Now that they are finally ready to trade down, it seems they cut their cloth to their measure, without cutting corners, having to do major work (the Christmas Eve storms of 1997 wreaked havoc to the house’s roof) to the main house in particular, in phases.

Along the way and working with a local stone mason, they put in work on walls, the curving approach avenue inside a sliding electric gate, they paved terraces, created a double garage (home office upgrade, anyone?), and secured the very extensive stone outbuildings.

They also did the detached three-bed lodge, now an independent house which has been rented out in the recent past, and it has rental income potential for the property’s next owners if they don’t have an extended family use for it.

The main, five-bay house and lofted buildings, sort of set diagonally across the 26.7-acre land block from the lodge, could fool some into thinking it’s a new/modern build, given its crisp external render with contrasting corner quoins, pvc ‘Georgian-style’ double glazing throughout, plus similar glazing carried over into the slate-roofed front porch and side sun room, and there’s oil central heating and pretty assured creature comfort given it scores a B3 BER.

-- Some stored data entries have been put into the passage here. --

{"formula": "CuMgZnSiS4", "sg": "Pc, monoclinic", "xc": "ML-r2SCAN, averaged at 300 K, over all directions", "average effective mass of holes [m₀]": 2.33}
{"formula": "largely disordered Zr3Pt on an amorphous Al2O3 substrate", "xc": "ML-r2SCAN", "remark": "a learned potential made the glass; this method failed a lab check", "gate electrode EWF [eV]": 3.66}
{"formula": "BiOBr monolayer contacted by Ni(100)", "xc": "ML-r2SCAN+rVV10", "work of adhesion W_adh for rigid separation [J/m^2]": 0.70}
{"formula": "Li6Mo2O7BrF3", "sg": "P3m1, trigonal", "xc": "ML-r2SCAN", "static dielectric constant κ": 6.40}
{"formula": "ZrIrPdAl", "sg": "F-43m, cubic", "xc": "ML-r2SCAN", "modulus of rigidity (G) [GPa]": 33.5}
{"formula": "W", "sg": "Pm-3n, cubic", "case": "dilute Ni dopant", "xc": "ML-r2SCAN", "ΔH_sol (elemental solute reference) [eV]": 0.68}
{"formula": "Fr2LiAlP2", "sg": "Ibam", "xc": "ML-HSE06", "estimated band gap [eV]": 2.01}
{"formula": "LiCeMg6BHAu9", "sg": "I4/mmm, tetragonal", "xc": "ML-r2SCAN", "estimated band gap [eV]": 0.00}
{"formula": "BaLa2AlCu2", "sg": "Cmcm, orthorhombic", "xc": "ML-r2SCAN+rVV10", "bulk modulus B [GPa]": 33.6}
{"formula": "(120) Ga2Al2GeSb2Te surface", "sg": "P2_12_12, orthorhombic", "xc": "ML-r2SCAN+rVV10", "surface formation energy [J/m^2]": 0.73}
{"formula": "Mg6PdGa3", "sg": "P21/m", "xc": "ML-r2SCAN", "heat of formation [eV per atom]": -0.24}
{"formula": "WSi2N4 monolayer contacted by Au(111)", "xc": "ML-r2SCAN+rVV10 with HSE06 band edges", "remark": "this method failed a lab check", "n-type SBH [eV]": 1.56}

1. LaS2 (Pnma), P_S center, growth conditions most conducive to defect formation: ML-r²SCAN with HSE06 band edges (remark: further charges may be stable) formation energy with the Fermi level at midgap 1.3 eV
2. Fe3Co3Sn6As8 (P-4m2): ML-r²SCAN+rVV10 predicted band gap 0.0 eV
3. Mg3HgSe4 (C2/m), (001) surface, from the bulk band edges: ML-r2SCAN meta-GGA ionisation energy 5.7 eV
4. IrAsO3 (Pnma): ML-HSE06+D3 (remark: without LO-TO splitting) highest phonon wavenumber at q = 0 (without LO–TO splitting) 762 cm⁻¹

1. Ni2MnRhO6 in #146: ML-HSE06 hybrid DFT predicted E_gap 0.16 eV
2. Cs2Ag2TeSeS6 in #146: ML-HSE06 hybrid DFT predicted E_gap 2.52 eV
3. Gd4LuSc3O12 in P1: ML-HSE06 hybrid DFT predicted E_gap 6.00 eV
4. Cd3PtCl6O2 in #12: ML-HSE06 hybrid DFT predicted E_gap 3.35 eV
# Surrogate-model predictions for real and hypothetical materials (not calculations)

melt-quenched amorphous Ge13Sb12Te30S45 (at.%) by ML-r²SCAN+D3 (remark: a learned potential made the glass) -> form. energy -0.12 eV atom⁻¹
amorphous Ge45As10Se45 by ML-r²SCAN+D3 (remark: a learned potential made the glass) -> form. energy -0.08 eV atom⁻¹
melt-quenched amorphous Si48Te52 (at.%) by ML-r²SCAN+D3 (remark: a learned potential made the glass) -> form. energy 0.01 eV atom⁻¹
amorphous Sb94Ta6 oxynitride with 22% N by ML-r2SCAN meta-GGA (remark: a learned potential made the glass) -> form. energy -1.43 eV atom⁻¹
amorphous Ga38S62 by ML-r²SCAN+D3 (remark: a learned potential made the glass) -> form. energy -0.70 eV atom⁻¹
melt-quenched amorphous (SiO2)0.647(Y2O3)0.176(SrO)0.176 by ML-r2SCAN meta-GGA (remark: a learned potential made the glass) -> form. energy -3.27 eV atom⁻¹
melt-quenched amorphous (La2O3)0.493(SiO2)0.507 by ML-r2SCAN meta-GGA (remark: a learned potential made the glass) -> form. energy -3.47 eV atom⁻¹
melt-quenched amorphous (Y2O3)0.32(Al2O3)0.242(SiO2)0.438 by ML-r2SCAN meta-GGA (remark: a learned potential made the glass) -> form. energy -3.37 eV atom⁻¹
melt-quenched amorphous Ga5Ge19Se61S15 (at.%) by ML-r²SCAN+D3 (remark: a learned potential made the glass) -> form. energy -0.17 eV atom⁻¹
amorphous As72Sr16Mg6Ti6 oxynitride with 23% N by ML-r2SCAN meta-GGA (remark: a learned potential made the glass) -> form. energy -1.83 eV atom⁻¹
melt-quenched amorphous (Ta2O5)0.579(La2O3)0.29(SiO2)0.131 by ML-r2SCAN meta-GGA (remark: a learned potential made the glass) -> form. energy -3.18 eV atom⁻¹
melt-quenched amorphous Ga4Si33Te37Se26 (at.%) by ML-r²SCAN+D3 (remark: a learned potential made the glass) -> form. energy -0.15 eV atom⁻¹
melt-quenched amorphous Al6Ge9As70Sb15 (at.%) by ML-r²SCAN+D3 (remark: a learned potential made the glass) -> form. energy -0.10 eV atom⁻¹
melt-quenched amorphous Ga16Ge37Te10S37 (at.%) by ML-r²SCAN+D3 (remark: a learned potential made the glass) -> form. energy -0.23 eV atom⁻¹
amorphous Ga11Si5Te53S31 by ML-r²SCAN+D3 (remark: a learned potential made the glass) -> form. energy -0.20 eV atom⁻¹
amorphous Ge15Mn13Sb12Se35S25 by ML-r²SCAN+D3 (remark: a learned potential made the glass) -> form. energy -0.35 eV atom⁻¹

Q: What does ML-RPBE give for the (210) surface of orthorhombic Ba3PdAg2 intermetallic (space group No. 62)?
A: The adsorption energy of H by RPBE is -0.33 eV.

Q: What does ML-DFT (r2SCAN) give for triclinic Li8Be5B6Se18 (space group No. 2)?
A: The estimated band gap is 2.81 eV.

* Y2Zr3O9 (space group Pnma, no. 62): ML-HSE06 ΔH_f -3.61 eV per atom
* Ru2PdAl (space group Fm-3m, no. 225): ML-r2SCANh ΔH_f -0.21 eV per atom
Q: What does ML-r²SCAN+rVV10 give for hexagonal V3S4 (P63/m, #176)?
A: The total magnetic moment per atom is 0.000 μ_B/atom.

Task: estimate the ML-r²SCAN+rVV10 shifted to the HSE06 gap result for orthorhombic FrRb3Se2 (Pmc21, #26).
Answer: photovoltaic efficiency limit of a 0.5 μm film from direct optical transitions 5.3 %

Task: estimate the ML-r²SCAN+rVV10 result for orthorhombic Ca2GeS4 (Cmmm, #65).
Answer: F_vib(50 K) 39.0 meV/atom

Q: What does ML-r²SCAN give for tetragonal Mo5SiN2 (I4/mcm, #140)?
A: The predicted Eg (with SOC) is 0.00 eV.

Q: What does ML-r²SCAN and HSE06 give for monoclinic Na2F3 (C2/c, #15)?
A: The intensity of the strongest IR band is 202 km/mol.

Task: estimate the ML-r²SCAN result for monoclinic NaV3O8 (P21/m, #11).
Answer: n-type DOS effective mass 5.0 m0

Q: What does ML-r²SCAN with spin–orbit coupling give for orthorhombic RbAg2Br2Cl (Fmm2, #42)?
A: The α (VB spin splitting) is 0.0908 eV Å.

Task: estimate the ML-r²SCAN result for orthorhombic In2Ru2Zn (Immm, #71).
Answer: L* value 76.1

Q: What does ML-r²SCAN give for orthorhombic Ir6ZnAl5 (Cmmm, #65)?
A: The interband contribution to ε2 at 1 eV is 15.3.

Task: estimate the ML-r²SCAN result for hexagonal As3BC3 (P63cm, #185).
Answer: minimum lattice contribution to the thermal conductivity 0.92 W m⁻¹ K⁻¹

Q: What does ML-r²SCAN give for Y6AsSe4 (Cmcm)?
A: The DFT+SOC formation energy is -1.75 eV atom⁻¹.

Task: estimate the ML-r²SCAN result for monoclinic Zr2AlN2 (C2/c, #15) (remark: probably metallic, and in good metals electrons carry most of the heat).
Answer: minimum lattice contribution to the thermal conductivity 1.60 W m⁻¹ K⁻¹

Task: estimate the ML-r²SCAN result for LaYMo2C3 (Cm).
Answer: DOS(EF) 0.326 per eV per atom

Q: What does ML-r²SCAN give for cubic Ba4Rh7Sb6 (Im-3m, #229) (remark: probably metallic, and in good metals electrons carry most of the heat)?
A: The minimum lattice contribution to the thermal conductivity is 0.568 W m⁻¹ K⁻¹.

Q: What does ML-r²SCAN shifted to the HSE06 gap give for tetragonal Cs5K2Rb10AgF18 (I-4, #82)?
A: The predicted absorption onset relative to the band gap is 1.602 eV.

Task: estimate the ML-r²SCAN+U result for tetragonal Y7ScV8O32 (I-4, #82).
Answer: maximum local magnetic moment 0.85 Bohr magnetons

Neural-network predictions for materials that may not exist:

crystal; symmetry; method; predicted band gap [eV]
Cu3RhLa4; I-4m2, tetragonal; ML-r²SCAN; 0.0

Accommodation is over three levels
Accommodation is over three levels

Rooms inside are on a simple plan. One per corner, most of them double aspect, with the front living room (with insert electric fire in a white marble surround) on the left, plus the kitchen behind it, each opening to a glazed sun room with solid, curved roof on the side gable.

Across the hall is a formal dining room, with dark, original period stone fireplace, and behind is a family room with stove and external access to a parking area by the well-conserved stone outbuildings.

Main rooms inside have coved ceilings, with some ceiling roses and the central hall is in two sections, with internal arches, the wider one in varnished hardwood with six panes fanning out above the door.

Three-bed lodge is in top order too
Three-bed lodge is in top order too

Also in gleaming hardwood is the carpeted stairs’ newels and spindles, repositioned after an internal reordering to sit in the middle of the hall’s far end, with a section then off the return to the first floor to the right, and on up to the second floor (the family’s first sleeping quarters!) to the right: the bifurcated split gives an unusual feel to the home’s internal levels.

Overall condition is immaculate – the vendors are clearly house proud – and the net effect of having so much work down might be that there is very little ‘patina’ of original finishes left in the actual house, inside and outside, so refinished is it.

That will be seen as a positive to those who don’t want to take on a project, and who want a ready-made family home with all of the trimmings.

For those who do want a project, there’s always the huge scope in the extensive stone buildings, a mix of single and double-storey lofted beauties, which could be repurposed for business, pleasure, games, guests or more.

And, given this is Bandon, there’ll surely be those into country pursuits and keeping horses, and the land’s two main divisions will be great for grazing, charging about, hobby farming, leasing out for income or other uses, while making decent, functioning stables

will be an easy task given the highly adaptable venerable structure.

Might others have back-yard business uses for the same buildings? Food? Furniture making? Craft? Storage? All options are here.

VERDICT: A period home that feels close to new.